Mom used to occasionally be struck by such fits of reorganization. Her M.O. was to send me to clean the garage, where any scrap pieces of hose, pipe or wood left from Dad’s projects would be loaded into the back of the Jeep and carried to the dump (in the days before they were called landfills.)

Invariable, two or three weeks would go by before Dad would be looking for that three-foot piece of pipe he just knew he’d put over behind the snowthrower.

In my younger years, Uncle Tom regularly claimed that when he would visit us and leave his wife alone, she would go down to his woodworking shop and clean up. She put all the tools where they seemed to belong, neatly hung on the pegboard, or safely stored in drawers. She sorted and stacked the wood.

“She’s cleaned my workshop and now I can’t find a thing,” Uncle Tom would later say.

There are tools in our garage useful for a variety of as-yet unknown purposes. I know from experience I will not be able to find them when I need them.

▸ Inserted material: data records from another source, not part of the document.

DFT results

Ti2Pt2GeSi in R3m, P substituting for Si, 1 in 4
functional: PBEsol
lattice parameter a: 4.155 angstrom
unit-cell parameter c: 20.36 angstrom
mean distance between the dopant and its 4 nearest neighbours: 2.525 angstrom
change in average atomic volume: -0.114 %

Ti3AlC2 (titanium aluminum carbide 312) in P6_3/mmc, hexagonal, niobium dopant on a titanium site (Nb_Ti) (3-fold site), 16.7% Nb-doped
functional: PBE
lattice parameter a: 3.092 angstrom
unit-cell parameter c: 18.67 angstrom
mean distance between the dopant and its 3 nearest neighbours: 2.146 angstrom
change in average atomic volume: 0.876 %

Nb2SC MAX phase in P6_3/mmc, hexagonal, boron dopant on a carbon site (B_C), on 1 of 8 sublattice sites
functional: PBEsol
lattice parameter a: 3.271 angstrom
unit-cell parameter c: 11.57 angstrom
mean distance between the dopant and its 6 nearest neighbours: 2.240 angstrom
change in average atomic volume: 0.435 %

SnHfO4 in Cmmm, orthorhombic
functional: PBE
lattice parameter a: 6.847 angstrom
unit-cell edge length b: 6.897 angstrom
unit-cell parameter c: 3.223 angstrom
ρ: 7.883 g/cm^3
average nearest-neighbour interatomic distance: 2.093 angstrom
mean separation ⟨d⟩ between hafnium and its 6 closest neighbors: 2.091 angstrom

InBNSb in R3m, rhombohedral
functional: PBEsol
lattice parameter a: 3.622 angstrom
unit-cell parameter c: 18.11 angstrom

beta-HgS in F-43m, Li substituting for Hg, 1 in 16
functional: r2SCAN
lattice parameter a: 5.896 angstrom
mean distance between the dopant and its 4 nearest neighbours: 2.423 angstrom
change in average atomic volume: -2.041 %

CdI2-type iron(II) bromide
functional: rev-vdW-DF2
lattice parameter a: 3.674 angstrom
unit-cell parameter c: 6.215 angstrom
ρ: 4.930 g/cm^3
average nearest-neighbour interatomic distance: 2.602 angstrom
average spacing between adjacent layers: 6.215 angstrom
observed: a = 3.74, c = 6.17 Å (CdI2 type), density 4.64 g/cm³ (CdI2 type)

PtTiSe2Te2 in P3m1, trigonal, bismuth dopant on a tellurium site (Bi_Te) (site 2 of 4), 25% Bi-doped
functional: PBE+D3(BJ)
lattice parameter a: 3.756 angstrom
unit-cell parameter c: 22.44 angstrom
mean distance between the dopant and its 3 nearest neighbours: 2.755 angstrom
change in average atomic volume: 0.142 %

ordered Ge0.9Si0.1 in R3m, rhombohedral, phosphorus dopant on a germanium site (P_Ge) (site 8 of 9), 11.1% P-doped
functional: LDA
lattice parameter a: 3.992 angstrom
unit-cell parameter c: 47.09 angstrom
mean distance between the dopant and its 4 nearest neighbours: 2.360 angstrom
change in average atomic volume: -1.012 %

Fe2CuSr3O6 in P4/mmm, tetragonal
functional: PBEsol
lattice parameter a: 3.855 angstrom
unit-cell parameter c: 10.36 angstrom

NbTaO5 in P2/m, monoclinic, nitrogen dopant on an oxygen site (N_O) (next to 2 Nb), on 1 of 20 sublattice sites
functional: PBE
lattice parameter a: 3.855 angstrom
unit-cell edge length b: 7.783 angstrom
unit-cell parameter c: 6.886 angstrom
mean distance between the dopant and its 2 nearest neighbours: 1.943 angstrom
change in average atomic volume: 0.572 %

HfSiC2 in P3m1
functional: PBEsol
lattice parameter a: 3.291 angstrom
unit-cell parameter c: 11.05 angstrom
ρ: 7.389 g/cm^3
average nearest-neighbour interatomic distance: 1.980 angstrom
min. internuclear distance: 1.882 angstrom

ScVSi2 in Pmn21
functional: PBE
lattice parameter a: 3.627 angstrom
unit-cell edge length b: 6.760 angstrom
unit-cell parameter c: 5.059 angstrom
ρ: 4.072 g/cm^3
average nearest-neighbour interatomic distance: 2.492 angstrom
min. internuclear distance: 2.405 angstrom

cubic strontium fluoride in Fm-3m, cubic, indium dopant on a strontium site (In_Sr), on 1 of 8 sublattice sites
functional: r2SCAN
lattice parameter a: 5.776 angstrom
mean distance between the dopant and its 8 nearest neighbours: 2.467 angstrom
change in average atomic volume: -1.059 %

NaCl (sodium chloride), selenium dopant on a chlorine site (Se_Cl), on 1 of 16 sublattice sites
functional: r2SCAN
lattice parameter a: 5.619 angstrom
mean distance between the dopant and its 6 nearest neighbours: 2.900 angstrom
change in average atomic volume: 1.836 %

ordered Ta0.5Nb0.5C in P-6m2, hexagonal, vanadium dopant on a tantalum site (site 1 of 2), on 1 of 9 sublattice sites
functional: PBE
lattice parameter a: 3.708 angstrom
unit-cell parameter c: 13.19 angstrom
mean distance between the dopant and its 5 nearest neighbours: 2.113 angstrom
change in average atomic volume: -0.972 %

RuVTiC in P-3m1, trigonal
functional: PBEsol
lattice parameter a: 2.888 angstrom
unit-cell parameter c: 12.94 angstrom

ordered In0.5Ga0.5Se in R3m, rhombohedral
functional: PBE+D3(BJ)
lattice parameter a: 3.897 angstrom
unit-cell parameter c: 24.39 angstrom
ρ: 5.320 g/cm^3
average nearest-neighbour interatomic distance: 2.572 angstrom
average spacing between adjacent layers: 8.129 angstrom

CsBC7 in Amm2
functional: PBEsol
lattice parameter a: 5.899 angstrom
unit-cell edge length b: 5.049 angstrom
unit-cell parameter c: 8.746 angstrom

Fe2SrP4O14 in P-1, triclinic
functional: PBE
remark: not the ground state
lattice parameter a: 4.890 angstrom
unit-cell edge length b: 7.196 angstrom
unit-cell parameter c: 8.034 angstrom
observed: a = 4.795, b = 7.108, c = 7.83 Å (diffraction, on the paper's own axes)

ZrSiC2 in P6_3mc, hexagonal
functional: r2SCAN
lattice parameter a: 3.307 angstrom
unit-cell parameter c: 11.25 angstrom
ρ: 4.466 g/cm^3
average nearest-neighbour interatomic distance: 1.974 angstrom
min. internuclear distance: 1.892 angstrom

Zr2HfS5Se in P3m1, trigonal, bromine dopant on a selenium site (Br_Se), on 1 of 4 sublattice sites
functional: PBE+D3(BJ)
lattice parameter a: 3.633 angstrom
unit-cell parameter c: 17.42 angstrom
mean distance between the dopant and its 3 nearest neighbours: 2.777 angstrom
change in average atomic volume: -0.040 %

Al9WTi2 in P4/mmm, tetragonal, tantalum dopant on a titanium site (Ta_Ti), on 1 of 4 sublattice sites
functional: PBEsol
lattice parameter a: 3.972 angstrom
unit-cell parameter c: 11.68 angstrom
mean distance between the dopant and its 12 nearest neighbours: 2.814 angstrom
change in average atomic volume: 0.242 %

CrLaGe3 in P6_3/mmc, hexagonal, strontium dopant on a lanthanum site (Sr_La), 25% Sr-doped
functional: PBEsol
lattice parameter a: 6.131 angstrom
unit-cell parameter c: 5.679 angstrom
mean distance between the dopant and its 12 nearest neighbours: 3.151 angstrom
change in average atomic volume: 0.666 %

But I must admit when she is done, the garage will look nice. For a week or so, maybe a month, there will be room to walk through the space. During the winter, we will pile stuff in the open floor space, slowly burying any temporary resemblance to a one-car garage.

Sometime next spring or summer, just about when I’ve discovered the new location of a few things I had given up seeking, She Who Must be Loved Will be over-wrought with energy.

And a need once again to clean up “stuff.”